→ ABOUT THIS EXERCISE
Output the data word for word. Begin at its first line and end at the line with "relative permittivity 7.932;".

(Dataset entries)
First-principles data

| Formula | Symmetry | Functional | ΔEf [eV per atom] |
|---|---|---|---|
| Cs2SeN2 | R-3m, rhombohedral | MS-PBEl | -0.63 |
| K3Cu3As2 | R-3m | PBEsol | -0.27 |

First-principles data

a HgSbP(111) slab (C2) was studied in r²SCAN+rVV10, where its surface energy equals 0.44 J/m².
Within r²SCAN+rVV10, an In7Te(100) slab (Cmmm) is found to have a surface energy of 0.36 J/m².
Within r²SCAN+rVV10, a GeI3(22-49) slab (R-3) is found to have a surface energy of 0.13 J/m².
Within r2SCAN meta-GGA, a Zr4ZnO2(131) slab (Cmcm) is found to have a surface energy of 1.60 J/m².
Within r²SCAN+rVV10, a Cd2Sn2As3P(110) slab (C2) is found to have a surface energy of 0.81 J/m².
Within r2SCAN meta-GGA, the (310) surface of Cu2SnTe2S (Cmc21) is found to have a surface energy of 0.28 J/m².
Within r2SCAN meta-GGA, a Zr2Ir(321) slab (I4/mcm) is found to have a surface energy of 1.99 J/m².
Within r2SCAN meta-GGA, a TbAgGa2(211) slab (Pnma) is found to have a surface energy of 1.12 J/m².
Within r2SCAN meta-GGA, a CaNiIn5(112) slab (P4/mmm) (no spin) is found to have a surface energy of 0.65 J/m².
Within r²SCAN+rVV10, a HfTe(001) slab (P4/nmm) is found to have a surface energy of 0.27 J/m².
Within r2SCAN meta-GGA, a CaAlSiN3(110) slab (Cc) (remark: may be polar) is found to have a surface energy of 1.83 J/m².
Within r2SCAN meta-GGA, a CoAlSi(010) slab (P21/m) (no spin) is found to have a surface energy of 1.70 J/m².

Q: What does r2SCAN give for a (10-14) slab of ζ-Ti4N3?
A: The work function is 3.1 eV.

Compound, Space group, System, Method, Remark, Result, experimental value
orthorhombic Ti2N2O, "Cmc21, #36", -, GGA-PBEsol, -, mean electronic relative permittivity 6.027; long-wavelength refractive index (mean over directions) 2.455, -
orthorhombic KAu2PSe4, "I222, #23", -, GGA-PBEsol, doubtful, mean electronic relative permittivity 7.932; long-wavelength refractive index (mean over directions) 2.816, -
monoclinic Mg4S2I3Br, "Cm, #8", -, EV93, -, mean electronic relative permittivity 4.282; long-wavelength refractive index (mean over directions) 2.069, -
orthorhombic Cs2Au2HfSe4, "C222, #21", -, GGA-PBEsol, doubtful, mean electronic relative permittivity 6.579; long-wavelength refractive index (mean over directions) 2.565, -
Ca2TeF2, P-3m1, -, DFT-LDA, doubtful, mean electronic relative permittivity 4.450; long-wavelength refractive index (mean over directions) 2.110, -
orthorhombic GaAl5As6, "Pmm2, #25", pressurized to 1 GPa, GGA-PBEsol, doubtful, mean electronic relative permittivity 10.08; long-wavelength refractive index (mean over directions) 3.174, -
Ba2ScNbO6, Amm2, -4.5% biaxial strain in the (010) plane, GGA-PBEsol, doubtful, mean electronic relative permittivity 5.316; long-wavelength refractive index (mean over directions) 2.305, -
tetragonal LiLa2AuO2Te2, "P-4m2, #115", -, GGA-PBEsol, doubtful, mean electronic relative permittivity 9.009; long-wavelength refractive index (mean over directions) 3.002, -
Ba4Sb2S, I4/mmm, -, AK13, -, mean electronic relative permittivity 6.992; long-wavelength refractive index (mean over directions) 2.644, -
monoclinic Al8P5As3, "Pm, #6", -, GGA-PBEsol, doubtful, mean electronic relative permittivity 8.753; long-wavelength refractive index (mean over directions) 2.958, -
cubic K2NaNF6, "Fm-3m, #225", -, AK13, -, mean electronic relative permittivity 2.360; long-wavelength refractive index (mean over directions) 1.536; birefringence (extraordinary less ordinary index) 0.000, -
α-lithium nitride, -, -, DFT-LDA, -, mean electronic relative permittivity 5.763; long-wavelength refractive index (mean over directions) 2.401, "refractive index = 2.12 (at 589 nm, only one index listed)"
tetragonal RbKP6, "I422, #97", -, GGA-PBEsol, doubtful, mean electronic relative permittivity 6.237; long-wavelength refractive index (mean over directions) 2.497, -
rhombohedral RbK2Cu3Bi2, "R-3m, #166", -, GGA-PBEsol, doubtful, mean electronic relative permittivity 9.869; long-wavelength refractive index (mean over directions) 3.142, -
rhombohedral Mg3La2O6, "R3m, #160", -, GGA-PBEsol, doubtful, mean electronic relative permittivity 4.010; long-wavelength refractive index (mean over directions) 2.002, -
tetragonal AuAlS2, "P42/m, #84", -, HLE16, -, mean electronic relative permittivity 3.116; long-wavelength refractive index (mean over directions) 1.765; birefringence (extraordinary less ordinary index) 0.004, -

Computed values

formula	system	method	remark	result
Si(100) (2×1) surface with two H per dimer, one on each dimer atom	reaction Si-H* + Hf(MeCp)2Me(OMe) → Si-Hf(MeCp)2(OMe)* + CH4 (ligand exchange on a hydrogen-ended surface), surface supercell of 1.18 nm²	transition-state theory on HSE06-D3(BJ)//r2SCAN+rVV10	not checked against measurements	log10 of the surface reaction rate constant in s⁻¹, starting from the adsorbed state, at 100 °C -3.4; log10 of the surface reaction rate constant in s⁻¹, starting from the adsorbed state, at 200 °C 0.2; log10 of the surface reaction rate constant in s⁻¹, starting from the adsorbed state, at 300 °C 2.5; log10 of the surface reaction rate constant in s⁻¹, starting from the adsorbed state, at 400 °C 4.1
amorphous SiO<sub>2</sub> surface bearing 4.1 OH per square nanometre	etch step (*O)2SiF2 + HF(g) + H2O(g) → (*O)SiF3 + *OH + H2O(g) (HF breaking the Si-O back bond, with H2O as the proton's relay; once the site has reacted with 1 HF), initial first coordination shell of one Si: F at 1.57, 1.58 Å and O at 1.59, 1.61 Å, in-plane cell area 1.45 nm²	transition-state theory on rev-vdW-DF2//r2SCAN+rVV10	r2SCAN+rVV10 missed its lab check on barriers; one patch of a glass that a learned potential made; one site of one small amorphous model; the products lie above the transition state; the surface is metastable, as it has a lower form	log10 of the surface reaction rate constant in s⁻¹ at 25 °C, from the adsorbed state 1.8; log10 of the surface reaction rate constant in s⁻¹ at 250 °C, from the adsorbed state 5.7; log10 of the surface reaction rate constant in s⁻¹ at 600 °C, from the adsorbed state 7.7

First-principles data

[r²SCAN+rVV10] Nb3Te5 (space group P1, no. 1): mean Bader charge on niobium atoms = 1.14 e, mean Bader charge on tellurium atoms = -0.68 e
[DFT (r2SCAN)] LiTlO2 (space group I41/amd): density-of-states mass of conduction electrons = 0.33 mₑ, N_c at room temperature = 4.8e+18 cm⁻³, gap to the next-higher conduction band = 2.13 eV, m_h = 0.85 mₑ, hole density-of-states effective mass = 4.2 mₑ, effective density of states in the valence band at room temperature = 2.2e+20 cm⁻³
[r²SCAN+U] EuNpO4 (space group R-3m, no. 166): magnetic moment on the europium atom = 6.02 μB, magnetic moment on the neptunium atom = 1.83 μB
[DFT (r2SCAN)] Sr3NiAu (space group C2/m, no. 12): N(E_F) = 0.78 per eV per atom
[r²SCAN+U] SrIn2CrF8 (space group P-1, no. 2): electric field gradient (EFG) V_zz at strontium nuclei = -5.73 ×10²¹ V/m², electric field gradient asymmetry η at the strontium nucleus = 0.66, magnitude of the Sr quadrupole coupling constant = 42.3 MHz, highest zero-field quadrupole resonance frequency of the Sr nuclei = 6.79 MHz, electric field gradient (EFG) V_zz at indium nuclei = -13.3 ×10²¹ V/m², electric field gradient asymmetry η at the indium nucleus = 0.36
[DFT (r2SCAN)] Hf4C2Sb (space group Cmcm, no. 63): wavelength of the reflectance dip = 490 nm, minimum reflectance of the dip = 38 %
[DFT (r2SCAN)] Ni15Cu4Ga (space group P4/mmm): n(Ni 3d) per atom summed over filled states = 8.9, occupied Ni 3d band centre relative to E_F = -1.95 eV, n(Cu 3d) per atom summed over filled states = 9.7, occupied Cu 3d band centre relative to E_F = -3.10 eV, n(Ga 4s) per atom summed over filled states = 1.3, occupied Ga 4s band centre relative to E_F = -7.75 eV
[DFT (r2SCAN)] SrCa3Zn (space group Cm, no. 8): μ_0M_s = 0.007 T, spin polarization at E_F = -23 %
[r²SCAN+U] LiNi2P3O10 (space group P21/m): magnitude of the Ni quadrupole coupling constant = 4.29 MHz, highest zero-field quadrupole resonance frequency of the Ni nuclei = 2.44 MHz
[r²SCAN+rVV10] Rb2Tl2CdBr6 (space group C2/m, no. 12): shortest Cd–Br distance = 2.80 angstrom, shortest Tl–Br distance = 3.22 angstrom, shortest Rb–Br distance = 3.36 angstrom
[DFT (r2SCAN)] ErCuGe (space group P6_3mc, no. 186): resistivity × MFP, worst axis = 134 ×10⁻¹⁶ Ω m²
[r²SCAN+U shifted to the HSE06 gap] KCr(SO4)2 (chromium potassium sulfate) (space group P-3, no. 147): refractive index at 589 nm (E ⊥ c) = 1.67, refractive index at 589 nm for light polarized along c = 1.68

First-principles data

FeMoO3 (C2/m, monoclinic) / r2SCANh / cell volume per atom 11.3 Å³/atom
Ge3S5 (P21, monoclinic) / r2SCAN+rVV10 / cell volume per atom 23.6 Å³/atom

When Ga substituting for In in GdInO3 (P63cm) (1 in 6) is calculated with MACE-MPA-0 (machine-learned potential), the substitutional energy is -0.64 eV.

When molybdenum at the titanium position in TiNbSi (P31m) (1 in every 9 substituted) is calculated with rev-vdW-DF2 (remark: doubtful: it includes the strain energy of another functional's geometry), the substitutional energy is 0.91 eV.

We ran HSE on chlorine at the selenium position in ordered Mg0.5Zn0.5Se0.25Te0.75 (Pm) (1 in every 4 substituted) (remark: doubtful: it includes the strain energy of another functional's geometry) and found that its substitutional energy is 0.89 eV.

When Br substituting for O (site 4 of 5) in Sr2Ta2O7 (Cmcm) (1 in 28) is calculated with r²SCAN, the substitutional energy is 4.26 eV.

When Li substituting for Au in A15 V3Au (Pm-3n) (1 in 8) is calculated with GGA-PBEsol, the substitutional energy is 1.82 eV.

We ran GGA-PBEsol on tin at the vanadium position (12-fold site) in LaVOSe2 (C2/m) (1 in every 6 substituted) and found that its substitutional energy is 1.55 eV.

When tin at the antimony position (site 2 of 5) in BiSb5S2Te7 (P1) (1 in every 10 substituted) is calculated with rev-vdW-DF2, the substitutional energy is -0.23 eV.

We ran GGA-PBEsol on tantalum at the niobium position in Rb2NbCl6 (Fm-3m) (1 in every 4 substituted) and found that its substitutional energy is -0.09 eV.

Simulation summary

## hexagonal SrGa2P2 (P63/mmc)
vdW-DF-C09 results
average volume per atom: 22.3 Å3/atom

## cubic FePb2TaO6 (Fm-3m)
PET-OMat-S (machine-learned potential) results
average volume per atom: 12.7 Å3/atom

When an α-Gd2S3(001) slab (22.6 Å thick) is calculated with DFT (PBEsol), the mean distance to the nearest neighbour is 2.701 Å, the distance between the film's outermost nuclei is 21.02 Å and the shortest distance between two atoms is 2.576 Å.
We ran r2SCAN+D3(BJ) on a Pd7SnP2(110) slab in Fmmm (7.9 Å thick) (remark: doubtful: it includes the strain energy of another functional's geometry) and found that its surface energy is 1.56 J/m2.
We ran r2SCAN meta-GGA on Mn on the Pd site in Pt2PdNi6 in P42/mnm (1-in-4 replacement) and found that its density of states within about 0.4 eV of the Fermi level is 1.014 states/eV per atom, its spin polarisation near the Fermi level is -68.40 %, its net spin moment of the cell is 26.92 μB and its largest spin moment on one atom is 3.883 μB.
We ran r2SCAN meta-GGA on Ag substituting for Ca in Ca2Al2O5 in Ima2 (1 in 8) and found that its net spin moment of the cell is 1 μB and its largest spin moment on one atom is 0.405 μB.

First-principles data

PBE gives ordered Sn0.25Si0.75C (P-43m) (+1% uniaxial strain along [111]) a calculated Eg of 1.70 eV.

Simulation summary

With vdW-DF2, we obtain for orthorhombic Co2Ni2AsP (Imma) (remark: doubtful: the cell and its end members may not have kept one structure) an alloy formation enthalpy from the P4/nmm parent compounds CoNiP and CoNiAs of 11.89 meV/atom.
Calculated properties

| crystal | space group | method | remark | mixing enthalpy with respect to Pmn21 Cu2ZnSiS4 and Pmn21 Cu2ZnSiSe4 [meV atom⁻¹] |
|---|---|---|---|---|
| ordered Cu2ZnSiSe0.5S3.5 | Pm | optB88-vdW | doubtful: it includes the strain energy of another functional's geometry | 5.295 |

First-principles data

DFT-PBEsol gives ordered Sn$_{0.5}$Ge$_{0.5}$S$_{2}$ (space group P$\bar{4}$2c) (lattice parameters set to SnGeSe$_{4}$ values) an effective mass of electrons of 0.27 m₀.

r2SCAN+SOC gives FrK$_{2}$AgAu$_{2}$Sb$_{2}$ (space group C2/m) an effective mass of electrons of 0.25 m₀.

DFT-r2SCAN predicts that La$_{4}$SeS$_{3}$O$_{4}$ (space group Cm) (at 6 GPa) has an effective mass of electrons of 0.55 m₀.

mBJ gives 2H delafossite copper gallium oxide an effective mass of electrons of 0.56 m₀.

Simulation summary

With r2SCAN+rVV10, we obtain for monoclinic Tl2TbDyS4 in P2/m a mean atomic volume of 25.8 Å³/atom.
With r2SCAN+U+rVV10, we obtain for trigonal KAgFe2Cl8 in P-3m1 a Cl 3p electron count per atom (filled states) of 5.6 and an occupied Cl 3p band center relative to the valence band maximum of -2.04 eV.
Calculations on orthorhombic Sr2FeScO5 in Cmc21 with r2SCAN+U yield a mean atomic volume of 13.4 Å³/atom.
With DFT-r2SCAN, we obtain for orthorhombic Sr2PdCuAs4 in Amm2 an imaginary dielectric function ε2 (interband only) at 3 eV of 7.1 and an imaginary dielectric function ε2 (interband only) at 5 eV of 8.1.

Computed values

r2SCAN+SOC predicts that Sr2Cu2O5 in Pbam has a density of electronic states g(E) within roughly 0.4 eV on either side of the Fermi level of 0.466 states/eV per atom.
PBEsol gives CsAlSe2 in C2/c a lowest zone-center optical phonon frequency (negative if imaginary) of 30.10 1/cm, a mean high-frequency relative permittivity of 4.120 and a directionally averaged long-wavelength refractive index of 2.030.
HSE06 predicts that trüstedtite (trinickel tetraselenide) has a density of electronic states g(E) within roughly 0.4 eV on either side of the Fermi level of 0.426 states/eV per atom.
rVV10 predicts that tantalum disulfide in Fmm2 (relaxed from Cmm2) has a formation energy of -1.14 eV per atom. As measured, TaS2 (P63/mmc) has a formation enthalpy of -354 kJ/mol (powder, Kubaschewski's thermochemical tables).
HSE06 predicts that BaYSe2Cl in P4/mmm has a calculated E_g of 2.14 eV.
r2SCAN predicts that Ba2CoZnO2S2 in P3m1 (+2.4% isotropic strain within the (0001) plane) has a direction-averaged hole mass m_h (harmonic mean) of 3.271 m_0, a largest local magnetic moment (spin contribution) of 2.514 μB, an E(ε) − E(0) of 7.711 meV atom⁻¹ and a mean in-plane normal stress in the tension-positive convention of 2.436 GPa.
PBEsol gives MnHgBr2 in C2/m a largest local magnetic moment (spin contribution) of 4.241 μB.
rVV10 gives C7H8O2Te in P-1 (pressurized to 1 GPa) an atomic volume of 9.9 Å³/atom.
GAM gives CrNiF6 in R-3 (-1% isotropic strain within the (0001) plane) a net spin moment of 0.00 μ_B/atom.
SOGGA11 gives Ca5Bi2O2 in P4/mmm (+3.6% isotropic strain within the (001) plane) a median of the energy distribution of optical transitions of 3.731 eV, an E(ε) − E(0) of 17.40 meV atom⁻¹ and a mean in-plane normal stress in the tension-positive convention of 3.104 GPa.
r2SCAN gives a two-dimensional (2D) nanosheet of In3GaTe4 (-1.5% uniaxial strain along the shortest lattice vector) a direction-averaged hole mass m_h (harmonic mean) of 2.879 m_0, an E(ε) − E(0) of 1.442 meV atom⁻¹ and a uniaxial stress as force per unit width (positive for tension) of -0.765 N/m.
PBEsol gives Mg3InHf4Co6 in Pm an atomic volume of 15.8 Å³/atom.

→ RESPONSE
First-principles data

| Formula | Symmetry | Functional | ΔEf [eV per atom] |
|---|---|---|---|
| Cs2SeN2 | R-3m, rhombohedral | MS-PBEl | -0.63 |
| K3Cu3As2 | R-3m | PBEsol | -0.27 |

First-principles data

a HgSbP(111) slab (C2) was studied in r²SCAN+rVV10, where its surface energy equals 0.44 J/m².
Within r²SCAN+rVV10, an In7Te(100) slab (Cmmm) is found to have a surface energy of 0.36 J/m².
Within r²SCAN+rVV10, a GeI3(22-49) slab (R-3) is found to have a surface energy of 0.13 J/m².
Within r2SCAN meta-GGA, a Zr4ZnO2(131) slab (Cmcm) is found to have a surface energy of 1.60 J/m².
Within r²SCAN+rVV10, a Cd2Sn2As3P(110) slab (C2) is found to have a surface energy of 0.81 J/m².
Within r2SCAN meta-GGA, the (310) surface of Cu2SnTe2S (Cmc21) is found to have a surface energy of 0.28 J/m².
Within r2SCAN meta-GGA, a Zr2Ir(321) slab (I4/mcm) is found to have a surface energy of 1.99 J/m².
Within r2SCAN meta-GGA, a TbAgGa2(211) slab (Pnma) is found to have a surface energy of 1.12 J/m².
Within r2SCAN meta-GGA, a CaNiIn5(112) slab (P4/mmm) (no spin) is found to have a surface energy of 0.65 J/m².
Within r²SCAN+rVV10, a HfTe(001) slab (P4/nmm) is found to have a surface energy of 0.27 J/m².
Within r2SCAN meta-GGA, a CaAlSiN3(110) slab (Cc) (remark: may be polar) is found to have a surface energy of 1.83 J/m².
Within r2SCAN meta-GGA, a CoAlSi(010) slab (P21/m) (no spin) is found to have a surface energy of 1.70 J/m².

Q: What does r2SCAN give for a (10-14) slab of ζ-Ti4N3?
A: The work function is 3.1 eV.

Compound, Space group, System, Method, Remark, Result, experimental value
orthorhombic Ti2N2O, "Cmc21, #36", -, GGA-PBEsol, -, mean electronic relative permittivity 6.027; long-wavelength refractive index (mean over directions) 2.455, -
orthorhombic KAu2PSe4, "I222, #23", -, GGA-PBEsol, doubtful, mean electronic relative permittivity 7.932; long-wavelength refractive index (mean over directions) 2.816, -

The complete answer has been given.